Projects
Professional/Academic Work
Masters Thesis: Evaluating the Representation of Snow Sampling Sites in the Western U.S. and Alaska
The full text can be found here and below is the abstract.
- Snowpack is a critical water resource threatened by climate change. This is particularly true in the western United States. NASA’s SnowEx program measured snow cover at numerous sites in the western United States and Alaska in preparation for future space-based missions. These snow cover sites were chosen largely based on snow cover classes created using subjectively defined thresholds. However, there has not been a systematic classification of snow cover in the US or SnowEx sites in terms of variables that affect snow water equivalent (SWE). Random Forest is a machine learning method that uses groups of decision trees to create robust predictions and identify important variables. SHAP (Shapley Additive Explanatory Values) is a modeling framework which uses game theory to evaluate the local importances of different predictors in a model by estimating their contributions in different coalitions of predictors. Using these advanced machine learning methods, I have created new snow cover classifications for the western United States and Alaska based on key predictor variables of peak SWE for Water Years 1993-2020 and assessed the representativeness of SnowEx sites in terms of these classes. These new snow classes are compared with the snow cover classification system created by Sturm and Liston (2021).
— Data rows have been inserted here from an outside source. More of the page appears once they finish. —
First-principles data

According to GLLB-SC, Li<sub>3</sub>PS<sub>4</sub> (space group I-42m, no. 121) (+0.75% biaxial strain in the (110) plane) has an electron band mass of 1.31 m₀.
At the r²SCAN level, PbCdSe<sub>2</sub> (space group R3m, no. 160) (remark: doubtful) shows an electron band mass of 0.26 m₀.
At the GGA-PBEsol level, PbBiFeTiO<sub>6</sub> (space group Imm2, no. 44) (+2% biaxial strain in the (001) plane) shows an electron band mass of 1.43 m₀.
According to SCAN, CaZn2P2 (space group P-3m1) (+1% biaxial strain in the (0001) plane) has an electron band mass of 0.33 m₀.
According to GLLB-SC, TiZrS<sub>4</sub> (space group P3m1, no. 156) (+1.5% uniaxial strain along [11-20], other dimensions held) (remark: doubtful) has an electron band mass of 1.04 m₀.
According to LAK, BiScAl<sub>2</sub>O<sub>6</sub> (space group I-42m, no. 121) (at 4 GPa) has an electron band mass of 0.34 m₀.
According to r2SCAN+D3(BJ), RbNa<sub>3</sub>O<sub>2</sub> (space group P-3m1, no. 164) (on the lattice of RbAg3O2) has an electron band mass of 0.30 m₀.
At the GGA-PBEsol level, AlGa<sub>3</sub>O<sub>6</sub> (space group R3, no. 146) (-1.5% biaxial strain in the (0001) plane) shows an electron band mass of 0.26 m₀.
According to GGA-PBE, rhombohedral KNbO3 (space group R3m) (-1% biaxial strain in the (0001) plane) (remark: doubtful) has an electron band mass of 0.91 m₀.
At the GGA-PBE level, Ca5CdO6 (space group Cm) (+1.5% uniaxial strain along [100]) shows an electron band mass of 0.43 m₀.
According to mBJ, Sn4Ge4SeTe7 (space group Cm) (remark: doubtful) has an electron band mass of 0.25 m₀.
At the GFN1-xTB (tight binding) level, 21R-SiC (+0.8% biaxial strain in the (10-10) plane) (remark: doubtful) shows an electron band mass of 0.57 m₀. In the lab, unstrained SiC (α, P63mc) shows an electron mass of 0.6 m_e (averaged effective mass).
At the GGA-PBEsol level, CuInCl<sub>4</sub> (space group R-3m, no. 166) shows an electron band mass of 0.58 m₀.
At the GGA-PBE level, Na<sub>4</sub>SbTaAs<sub>4</sub> (space group I222, no. 23) shows an electron band mass of 0.67 m₀.
According to GGA-PBEsol, Ga<sub>2</sub>Al<sub>2</sub>SnO<sub>8</sub> (space group C2/m, no. 12) has an electron band mass of 0.32 m₀.
At the GGA-PBE level, KNaNiF<sub>4</sub> (space group Fmm2, no. 42) (-0.5% biaxial strain in the (001) plane) shows an electron band mass of 8.87 m₀.
At the RPBE level, rock-salt ZnO (space group Fm-3m) (+0.8% biaxial strain in the (001) plane) shows an electron band mass of 0.20 m₀. In experiments on unstrained ZnO (phase not stated), the electron mass is 0.27 m_e (4 K).
At the GGA-PBE level, La<sub>3</sub>Y<sub>3</sub>TaNbO<sub>14</sub> (space group P1, no. 1) (remark: doubtful) shows an electron band mass of 1.71 m₀.
At the GGA-PBE level, Zr<sub>3</sub>TiO<sub>8</sub> (space group I-42m, no. 121) (-0.75% biaxial strain in the (001) plane) shows an electron band mass of 2.85 m₀.
At the LDA level, LiCaP (space group P-62m, no. 189) (+1% biaxial strain in the (0001) plane) shows an electron band mass of 0.35 m₀.
At the GGA-PBE level, YIn<sub>3</sub>Al<sub>2</sub>N<sub>6</sub> (space group Cm, no. 8) shows an electron band mass of 0.16 m₀.
According to PBE+D3(BJ), GeSe<sub>2</sub> (space group P3<sub>2</sub>21, no. 154) has an electron band mass of 0.45 m₀.
According to GFN1-xTB (tight binding), WMo<sub>2</sub>S<sub>4</sub>Se<sub>2</sub> (space group P3m1, no. 156) (+2.25% uniaxial strain along [1-100]) (remark: doubtful: it relaxed to a cell whose proportions differ from the given one's by over 8%) has an electron band mass of 0.82 m₀.
At the GGA-PBE level, Mg<sub>2</sub>AsF (space group R3m, no. 160) shows an electron band mass of 0.12 m₀.
According to LDA, GaAl3N4 (space group Cm) has an electron band mass of 0.30 m₀.
According to WC, ScBN2 (space group P3m1) (remark: doubtful) has an electron band mass of 0.91 m₀.
According to r²SCAN, Na<sub>2</sub>SrSiS<sub>4</sub> (space group I-42m, no. 121) has an electron band mass of 0.51 m₀.
At the GGA-PBE level, CsBaI<sub>3</sub> (space group Pm-3m, no. 221) shows an electron band mass of 0.39 m₀.
According to GLLB-SC, hexagonal GaN has an electron band mass of 0.18 m₀. When GaN (P63mc) is measured, the electron mass is 0.2 m_e (wurtzite, at band edge).
At the GGA-PBE level, zinc-blende ZnTe shows an electron band mass of 0.09 m₀. Measurements on it find an electron mass of 0.122 m_e (cubic).
According to GGA-PBE, cubic perovskite PbTiO<sub>3</sub> (remark: doubtful) has an electron band mass of 0.70 m₀.
According to GGA-PBE, ScLuO<sub>3</sub> (space group R3, no. 146) has an electron band mass of 4.32 m₀.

This work will help NASA identify data gaps and enhance future snow monitoring efforts.
Personal Projects
Vortex of Accuracy
As part of my passion for sports analytics, I made what I call the Vortex of Accuracy (VoA). I call it that because I think it’s fun and silly, but believe me it is a serious statistical modeling effort. The VoA is a series of team strength models that I’ve created for FBS College Football and the NFL. These models take a combination of season summary stats and play-by-play data and attempt to approximate the projected win margin for each team against the hypothetical average team in their competition on a neutral field. The code for these models is written in R and Stan.